Reading text =
An AI cannot be an inventor for a European Patent Application finds the Board of the Appeal in their written decision on J08/20 that has now been published.

The appeal related to two applications filed as part of the Artificial Inventors project, which the applicant (Dr Stephen Thaler) claims relate to inventions made by his artificial intelligence system DABUS.

However, in the decision the Board explains that the EPC requires the designated inventor to be a person with legal capacity, noting that the ordinary meaning of the term inventor is "a person who invented a particular process or device or who invents things as an occupation".

An argument that, in the case that an application relates to an invention without a human inventor the requirement to name the inventor may not apply, found some traction with the Board. However, in that scenario it remains necessary to provide a statement of origin of the right of the applicant to the European Patent. But, in the absence of any legal capacity of an Artificial Intelligence to own and transfer such rights, there is no way in which the rights in the invention could have been transferred from DABUS to Dr Thaler.

In common with similar decisions in other jurisdictions, the decision turns on an interpretation of EP patent law that an inventor must be a human. Indeed, the Board explicitly did not consider the question of whether an AI system is in fact capable of developing an invention without human direction and contribution, as claimed by Dr Thaler.

In further discussion, the Board indicated that it was unaware of any reason that would prevent a user of a device involved in an inventive activity to designate themselves as inventor under European patent law, highlighting that there remains no impediment to patenting inventions resulting from a process involving a human assisted by an AI.

Those following the progress of the DABUS applications will be aware that a similar outcome was reached by the Court of Appeal in the UK, which found that UK patent law requires an inventor to be the person who actually devised the invention and that therefore a machine cannot be an inventor. Further, a recent UK Government consultation on Artificial Intelligence and Intellectual Property concluded that no change was required to UK Patent law to allow for AI inventors, with many respondents believing that AI is not capable of inventing without significant human intervention, whilst also seeking to address any misperceptions that current law prevents the patenting of inventions made with the assistance of AI.

Applications made for the same inventions to the USPTO and Australian Patent Office have faced similar headwinds with the USPTO issuing a decision stating the inventorship under US Patent Law is limited to natural persons. An appeal to that decision is currently in front of the US Court of Appeals for the Federal Circuit. Despite some initial success at the Federal Court of Australia which found that an AI was capable of being an inventor, this has since been overturned at Appeal, bringing Australia into line with the situation in the US, Europe, and UK.

Problems to solve =
**a.** Going by the reading text, decide for each statement below whether it agrees with what is written. Reply yes or no each time and quote the words that settle it.
(i) The appeal concerned three applications.
(ii) The Board considered whether an AI system can develop an invention without human direction and contribution.
(iii) The UK Government consultation concluded that UK Patent law did not need to change to allow for AI inventors.
**b.** According to the reading text, to whom is inventorship under US Patent Law limited in the decision issued by the USPTO?

Information shown =

Within PET-MAD-S 1.6 (machine-learned potential), CdLa2Ba (space group P4mm) is found to have a formation energy of -0.15 eV/atom.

Problem solutions =
**a.**
(i) No: "The appeal related to two applications".
(ii) No: "the Board explicitly did not consider the question of whether an AI system is in fact capable of developing an invention without human direction and contribution".
(iii) Yes: "concluded that no change was required to UK Patent law to allow for AI inventors".

**b.** Natural persons.